What concepts does this text build from and advance?

Morgansarao

The text builds on the concepts "biopower" and "capital" and introduces the concept "energopolitics" to exisiting anthropolitical minima. In the text's introduction, Boyer disucsses the limitations of these concepts when universalized, because they are multiplicities that have been bundled into more nominal forms as part of analytic projects, and then expands on these concepts in order to situate them within anthropolitical and technopolitical domains in Mexico. For example, biopower, which can be defined as a practice of governance that denotes vast networks of enablement with many infrastructures and actors in order to optimize human life, and in Mexico the government put forth discourse around renewable energy development that discusses it as a means of guaranteeing or imporiving the health and welfare of human enviornments, economies, communities, and individuals. 

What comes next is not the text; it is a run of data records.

Calculated properties

According to PBEsol+DMFT, Bi2Fe4SO8 (space group Pm, #6) (intermediate pair) (remark: not the ground state) has a largest persistent d-electron local moment in the paramagnet of 4.731 Bohr magnetons and a largest instantaneous d-shell moment m_inst of 4.756 Bohr magnetons.
According to PBEsol+DMFT, the (001) surface of TaRh2 (space group Pnma) (4.1 Å film) has a largest persistent d-electron local moment in the paramagnet of 0.069 Bohr magnetons, a largest instantaneous d-shell moment m_inst of 1.246 Bohr magnetons and a m*/m_band of 1.106.
According to PBEsol+DMFT, a niobium dopant on a platinum site in Sn3PtS7Te (space group R3m, #160) (1 in every 4 substituted) has a largest persistent d-electron local moment in the paramagnet of 0.641 Bohr magnetons and a largest instantaneous d-shell moment m_inst of 1.713 Bohr magnetons.
At the PBEsol+DMFT level, a neutral Ni-on-Mg antisite in MgNi9Sb2 (space group P4/mmm) (48-atom cell) shows a largest persistent d-electron local moment in the paramagnet of 0.425 Bohr magnetons and a largest instantaneous d-shell moment m_inst of 1.049 Bohr magnetons.
According to PBEsol+DMFT, serrabrancaite (H2MnPO5) (remark: not the ground state) has a largest persistent d-electron local moment in the paramagnet of 3.920 Bohr magnetons and a largest instantaneous d-shell moment m_inst of 3.993 Bohr magnetons.
According to PBEsol+DMFT, TiRuCoGe (space group F-43m) has a largest persistent d-electron local moment in the paramagnet of 0.616 Bohr magnetons and a largest instantaneous d-shell moment m_inst of 1.478 Bohr magnetons.
At the PBEsol+DMFT level, MnCo2CSn (space group P4/mmm) shows a largest persistent d-electron local moment in the paramagnet of 0.925 Bohr magnetons and a largest instantaneous d-shell moment m_inst of 2.123 Bohr magnetons.
According to PBEsol+DMFT, the (10-10) surface of Mo2CrRuN4 (space group P-3m1) (7.3 Å film) has a largest persistent d-electron local moment in the paramagnet of 1.713 Bohr magnetons, a largest instantaneous d-shell moment m_inst of 2.466 Bohr magnetons and a m*/m_band of 2.142.
According to PBEsol+DMFT, a (101)-oriented SrNi4Ga2 surface (space group I4/mcm, #140) (film 7.9 angstroms in thickness) has a largest persistent d-electron local moment in the paramagnet of 0.204 Bohr magnetons, a largest instantaneous d-shell moment m_inst of 0.982 Bohr magnetons and a m*/m_band of 1.456.
At the PBEsol+DMFT level, a silicon dopant on an aluminum site in TaRuCoAl (space group F-43m, #216) (1 in every 8 substituted) shows a largest persistent d-electron local moment in the paramagnet of 0.636 Bohr magnetons and a largest instantaneous d-shell moment m_inst of 1.503 Bohr magnetons.
At the PBEsol+DMFT level, a vanadium dopant on a chromium site (site 1 of 2) in Cr3Se4 (space group P-1, #2) (1 in every 12 substituted) shows a largest persistent d-electron local moment in the paramagnet of 3.850 Bohr magnetons and a largest instantaneous d-shell moment m_inst of 4.000 Bohr magnetons.
At the PBEsol+DMFT level, a (110) film of PtCuAl (about 8 Å thick, with Ni for the outermost Cu) shows a largest persistent d-electron local moment in the paramagnet of 0.341 Bohr magnetons, a largest instantaneous d-shell moment m_inst of 1.014 Bohr magnetons and a m*/m_band of 1.555.
At the PBEsol+DMFT level, a (001)-oriented FeNiSe4 surface (space group P21/c, #14) (film 11.5 angstroms in thickness) shows a largest persistent d-electron local moment in the paramagnet of 0.671 Bohr magnetons, a largest instantaneous d-shell moment m_inst of 1.811 Bohr magnetons and a m*/m_band of 1.556.
At the PBEsol+DMFT level, CaCoPdGe2 (space group I-4m2, #119) shows a largest persistent d-electron local moment in the paramagnet of 0.424 Bohr magnetons and a largest instantaneous d-shell moment m_inst of 1.458 Bohr magnetons.
According to PBEsol+DMFT, a (001)-oriented Fe2PdNi6 surface (space group C2/m, #12) (film 7.1 angstroms in thickness) has a largest persistent d-electron local moment in the paramagnet of 2.608 Bohr magnetons and a largest instantaneous d-shell moment m_inst of 2.793 Bohr magnetons.
According to PBEsol+DMFT, TiIn3 (space group I4/mmm, #139) has a largest persistent d-electron local moment in the paramagnet of 0.242 Bohr magnetons, a largest instantaneous d-shell moment m_inst of 1.720 Bohr magnetons and a m*/m_band of 1.225.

What quotes from this text are exemplary or particularly evocative?

Morgansarao

"Anthropological knowledge is perpetually incomplete, disrupted, uncertain, somehow less than the sum of its parts. It is the right kind of knowledge for grappling with what Anna Tsing and her collaborators have termed “a damaged planet.”"

"This is, then, a call for political theory to not so much “take ethnography seriously” as to accept ethnography’s invitation to unmake and remake itself through the process of fieldwork.  If we wish to appreciate difference within the Anthropocene, fieldwork is a much-needed supplement to any theory of power"

"Instead of an ideal dialectical process of self-realization through productive activity, “capital” signaled how the division of labor allowed labor power to congeal in such a way that it could be alienated from its source, circulate beyond the self, be appropriated and commanded by others, and thus be transformed into new social and material forms"

"The resistance to infrastructural transformation thus has less to do with the fear of blackouts or “energy poverty”—although societal paralysis and devolution continue to be conjured to delegtimate renewable energy transition—but rather because of a more basic but also invisible codependence between our contemporary infrastructures of political power and our infrastructures of energy."

"Getting wind power has less to do with land rents, let alone clean energy, than with getting running water for the village, making electricity more constant and reliable, and developing better transport linkages since the villagers had few vehicles of their own."

"So he founded the Yansa Group with the ambition to export the Danish model of “community wind” production to rural communities in developing countries in order to help democratize access to renewable energy expertise and technology and to serve as a powerful tool for community integration and development."

"Yansa-Ixtepec gives us a glimpse of how new energopolitical potentialities are struggling to come into being in the Isthmus of Tehuantepec (and not only there).Yansa-Ixtepec follows the charge of Scheerian thinking, seeking to harness renewable energy sources to transform and improve the social and political conditions of humanity, to bring justice and empowerment to long-marginalized indigenous communities in the postcolonial world. But instead of finding the Ixtepec high-voltage infrastructure of national enablement, Yansa-Ixtepec’s vision has been kept off grid in more ways than one."

"Elsewhere, we hear a few truly chilling stories, like the one about an intrafamily dispute over a hectare of land for which a rental contract is being sought. A man is said to have organized the rape of his cousin in order to get her to back away from her land claim"

"

"But in the zone where aeolian politics and anthropolitics intersect, we have seen how wind development has been avidly embraced by some as a means of concentrating wealth and power in the constant game of positional advantage in the city."

"For others, meanwhile, we have seen how wind parks are excoriated as worst kind of megaproyecto development, the sinister collaboration of local caciques and transnational capitalists to complete a centuries-long project of capturing and expropriating the wealth of the isthmus."